Last weekend I made a batch of pizza dough from Vegan With a Vengeance, split it into four, and froze it. The recipe makes enough dough for 2 pizzas, so the idea was to make a different half-sized pizza each Friday during MoFo.
For week 1, I decided to do my own taste test of the two top vegan cheeses on the US market: Teese and Daiya. I split the dough up yet again to make 3 tiny rectangular pizzas: one for the Teese, one for the Daiya, and one for a blend of the two.
I made my own pizza sauce (also from VWAV) and topped each one with 2 slices of Yves pepperoni… keeping it to one side so I could taste the cheese in all its glory as well as with toppings.

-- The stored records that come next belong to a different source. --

Approximate values: calculated results with some random noise added.

For Zn in place of Al or Ga at the interface of AlAs on GaAs(001) (1.56×10¹⁴ per cm²), we find the approximate DFT-HSE06 E(Ga site, 2nd GaAs atomic layer) − E(main interface site) to be 0.02 eV.
Approximate DFT-HSE06 | Fe substituting for Al or In at the In0.5Al0.5As/InP(001) interface (2D concentration of 1.43×10¹⁴ atoms per cm²) | energy of the In-site substitutional defect in the first atomic layer on the InP side, relative to the primary interface site | 0.02 eV
In approximate DFT-HSE06, the energy on the substitutional site in the interior of Si relative to the main interface site associated with Pb_Ge or Pb_Si at the Si0.5Ge0.5/Si(111) interface (2D concentration of 1.95×10¹⁴ atoms per cm²) (remark: the alloy is an ordered stand-in) is 0.08 eV.
Within approximate DFT-HSE06, the energy difference ΔE (Ga site in the bulk-like region of Al0.5Ga0.5As minus main interfacial site) for Zn substituting for Al or Ga at the Al0.5Ga0.5As/GaAs(001) interface (2D concentration of 1.56×10¹⁴ atoms per cm²) comes to about 0.1 eV.

All values below are estimates from a machine-learned model of what the named method would give, not calculations or measurements. Some random noise has been added.

The ML-predicted r2SCAN value of the segregation energy per atom (most stable interface position minus a position inside the semiconductor) for a single Na interstitial at the interface that Si(001) forms with Tl (remark: an idealized interface) is about -2.1 eV.
If ML-predicted r2SCAN is used for one Ta atom in an interstitial position at the interface between ScP (relaxed from COD 2310238) and Si(001) (remark: an idealized interface), the resulting best-site segregation energy is -0.24 eV.
The entry for Ir(001) in contact with rutile-type RuO2(110) across an interface containing 11.5 atoms/nm² of C (remark: this method has passed no lab check, and failed one on pairs that react) records the ML-predicted r2SCAN+rVV10 relaxed work of separation as 3.21 J/m2.
The entry for the Te_C substitutional defect immediately neighbouring Nb on the C sublattice in diamond records the ML-predicted HSE06 pair dissociation energy (energy needed to split the neutral pair into isolated neutral defects) as about 1.7 eV.
Density functional theory with ML-predicted HSE06 puts the pair binding energy (neutral charge states, negative if unbound) for a complex of Na occupying one Si site and the Ga_Si substitutional defect at nearest-neighbour separation in 3C-SiC at about 0.17 eV.
The predicted segregation energy per atom (most stable interface position minus a position inside the semiconductor) for the H_i defect at the interface that Si(110) forms with Sc3In (remark: an idealized interface), using ML-predicted r2SCAN, is about -1.8 eV.
With the ML-predicted r2SCAN+rVV10 functional, the relaxed work of adhesion for YB2(10-11) (aluminium diboride structure) coated with NiAl(110), with 8.4e14 S atoms per square centimetre at the boundary (remark: this method has passed no lab check, and failed one on pairs that react) works out to 1.3 J/m2.
The ML-predicted HSE06 number for the pair binding energy (energy of the isolated neutral defects minus that of the neutral pair) of a complex of substitutional Ti on the Zn site and interstitial Li at nearest-neighbour separation in InGaZnO4 is 0.1 eV.
Checked the ML-predicted HSE06 neutral-state binding energy for the Mo interstitial immediately neighbouring one F atom in an interstitial position in tetragonal SrTiO3 and got 3.5 eV.

Surrogate-model predictions

We ran ML-estimated r2SCAN+rVV10 on Cu(111) (Fm-3m)/LaCd(100) (Pm-3m) and found that its work of separation is 2.55 J/m². When Ca2V2O7(001) (P-1)/SrGeTeO6(0001) (P312) is calculated with ML-estimated r2SCAN+rVV10, the work of separation is 0.69 J/m². When Ir2Si(001) (Pnma)/Nd2O2Se(01-11) (P-3m1) is calculated with ML-estimated r2SCAN+rVV10 (remark: this method failed a lab check: work of separation), the work of separation is 1.49 J/m². When Pnma TiB(101) on I4/mmm Gd2BiO2(101) is calculated with ML-estimated r2SCAN+rVV10, the work of separation is 2.89 J/m². We ran ML-estimated r2SCAN+rVV10 on CuSe2(001) (Pnnm)/In(101) (I4/mmm) and found that its work of separation is 0.96 J/m². We ran ML-estimated r2SCAN+rVV10 on P2/c MgWO4(010) on I4/mmm Sr2ZnN2(110) and found that its work of separation is 0.88 J/m². We ran ML-estimated r2SCAN+rVV10 on Cmcm HfTe5(021) on P63/mmc Ti2GaN(0001) and found that its work of separation is 2.47 J/m². When MoO2(100) (P2_1/c)/GaSe(0001) (P-6m2) is calculated with ML-estimated r2SCAN+rVV10 (remark: this method failed a lab check: work of separation), the work of separation is 0.34 J/m². When Nb3Au(110) (Pm-3n)/PtGe2(010) (Pnnm) is calculated with ML-estimated r2SCAN+rVV10, the work of separation is 3.44 J/m². We ran ML-estimated r2SCAN+rVV10 on P63/mmc Mg(0001) on F-43m GaAs(111)A (remark: this method failed a lab check: work of separation) and found that its work of separation is 1.09 J/m². When In(001) (I4/mmm)/ThCl4(001) (I4_1/amd) is calculated with ML-estimated r2SCAN+rVV10 (remark: this method failed a lab check: work of separation), the work of separation is 0.27 J/m². When W5Si3(110) (I4/mcm)/PrCd(110) (Pm-3m) is calculated with ML-estimated r2SCAN+rVV10, the work of separation is 2.81 J/m². When Nb3Au(100) (Pm-3n)/TiH2(101) (I4/mmm) is calculated with ML-estimated r2SCAN+rVV10, the work of separation is 2.99 J/m². When NbAu2(11-20) (P6/mmm)/Cs2S3(110) (Cmc2_1) is calculated with ML-estimated r2SCAN+rVV10 (remark: this method failed a lab check: work of separation), the work of separation is 1.15 J/m². We ran ML-estimated r2SCAN+rVV10 on NdTe(100) (Fm-3m)/Hf(10-10) (P6_3/mmc) and found that its work of separation is 1.82 J/m². We ran ML-estimated r2SCAN+rVV10 on Pm-3m TmMg(100) on Pm-3m PbTiO3(100) (remark: this method failed a lab check: work of separation) and found that its work of separation is 3.02 J/m².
However they are worded, all statements below give machine-learned estimates of the named method's results, not calculations or measurements. Some random noise has been added.

According to ML-estimated HSE06, the binding energy for a complex of the Ge_Ga substitutional defect and substitutional N on the As site at nearest-neighbour separation in GaAs (remark: all defects neutral) equals 0.4 eV.
Applied to a complex of an added N atom on top of the layer and the C-on-Mo substitution at nearest-neighbour separation in monolayer MoS2, ML-estimated HSE06 gives the neutral-pair binding energy as 2.0 eV.
We report the ML-estimated HSE06 binding energy (cost of moving the two defects far apart, all species neutral) for a single Zn atom replacing Al with substitutional Ge on the Al site as its nearest neighbour in Al2O3 (R-3c) as 6.30 eV.
According to ML-estimated HSE06, the pair binding energy for the Bi_Si substitutional defect and Sr occupying one Si site on neighbouring sites in 3C-SiC (remark: all defects neutral) equals 1.6 eV.
The association energy (energy released on pairing, with all species neutral) that ML-estimated HSE06 assigns to zinc-blende GaAs containing the Si-on-As substitution and O occupying one As site as nearest neighbours is about 1.0 eV.
The predicted binding energy for the Bi-on-Si substitution and Mn substituting for Si side by side in Si3N4 (P63/m) (remark: all defects neutral), using ML-estimated HSE06, is 5.1 eV.
Our ML-estimated HSE06 estimate of the neutral-state binding energy for the Zn adatom with an added Fe atom on top of the layer as its nearest neighbour in monolayer MoSe2 is about 1.2 eV.
Question: For the nearest-neighbour configuration of one Cl atom in an interstitial position and one Si atom in place of a host N atom in GaN (remark: all defects neutral), what is the binding energy in ML-estimated HSE06? Answer: about 2.8 eV.
For orthorhombic Si2N2O with a single Pd atom replacing N sitting right next to the Mo interstitial, we find the ML-estimated HSE06 binding energy (neutral pair relative to its separate neutral parts, positive if bound) to be 4.2 eV.
Estimated defect binding energy (pair and separate parts all uncharged, positive means bound) for one Co atom in an interstitial position immediately neighbouring Ni at a site normally held by In in zinc-blende InP (ML-estimated HSE06): 0.9 eV.
System: a defect pair in Hf0.5Zr0.5O2 in hafnia's polar orthorhombic form, with Hf and Zr in alternate (001) planes with a single Si atom replacing Zr next to a vacancy on the Hf sublattice; functional: ML-estimated HSE06; defect-pair binding energy (all species neutral, positive for attraction): 0.58 eV.
If you need the pair binding energy for the Si_W substitutional defect as a nearest neighbour of substitutional N on the Se site in monolayer WSe2 (remark: all defects neutral), ML-estimated HSE06 gives about 0.8 eV.
Using ML-estimated HSE06, we find that the defect binding energy (pair and separate parts all uncharged, positive means bound) for SiO2 containing substitutional Sr on the Si site and the V_O defect as nearest neighbours is 6.9 eV.
In the ML-estimated HSE06 description of S occupying one O site immediately neighbouring Li substituting for Si in Si2N2O (Cmc21), the pair stabilization energy (energy saved by combining two neutral defects into a neutral complex) is about 2.3 eV.
The neutral-pair binding energy (positive when the pair is more stable than its separate neutral parts) obtained with ML-estimated HSE06 for a pair of adjacent defects in monolayer WSe2 comprising an adsorbed Ti atom and an adsorbed H atom is 1.5 eV.
ML-estimated HSE06 puts the pair binding strength (energy by which the neutral pair lies below its separate neutral constituents) for an extra Mn atom between lattice sites trapped at the V_Hf defect in monoclinic HfO2 at 9.3 eV.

CHEESE #1: TEESE VEGAN CHEESE
Price: $5.59 at Healthy Alternatives for 10 oz.
Very slight. Before I started eating it I tore it in half to see how it stretched and saw some strings of cheesiness, but as it cooled off it did not stretch as much.
good, but chemical-y. Not as sweet tasting as Daiya.
Before baking, Teese has a very slimy consistency. However, baking dried it up a bit and it had a nicer look and feel when it came out. Very smooth.
CHEESE #2: DAIYA VEGAN CHEESE
Price: $5.59 at Healthy Alternatives for 8 oz
More so than Teese, and stays stretchy for a wider temperature range than Teese does
sweet, junk food-y
Before baking, Daiya seems dry and crumbly. But don’t let this fool you, because when it melts it gets nice and gooey and you can see a layer of grease on top… just how I remember Domino’s from elementary school.
PIZZA #3: HALF & HALF
I thought that this would be the best out of the three, because each cheese brings something a little different to the table both consistency- and taste-wise. However, the first thing I thought when I bit into it was that it tasted like feet. So hey, at least you don’t have to go out and buy two different kinds of cheeses to get the best finished product… you’re better off using just one or the other.
The Daiya is easier to use than Teese, because it is already conveniently shredded. The Teese comes in a somewhat hard-to-open tube and is a bit of a pain to shred since it is so soft right out of the package. But maybe you don’t want your cheese to be shredded, in which case use Teese because you can slice it up for, say, a fancy-looking white pizza or bruschetta.
I didn’t get a good amount of cheese on the Teese pizza, because I figured that the bigger shreds would spread out more when it baked and they didn’t. That made it a little harder for me to judge the Teese. I prefer the Daiya overall, though both cheeses are really good and I’ve known omnis to love pizza with either. Overall, vegan cheese has come a long way in the past few years.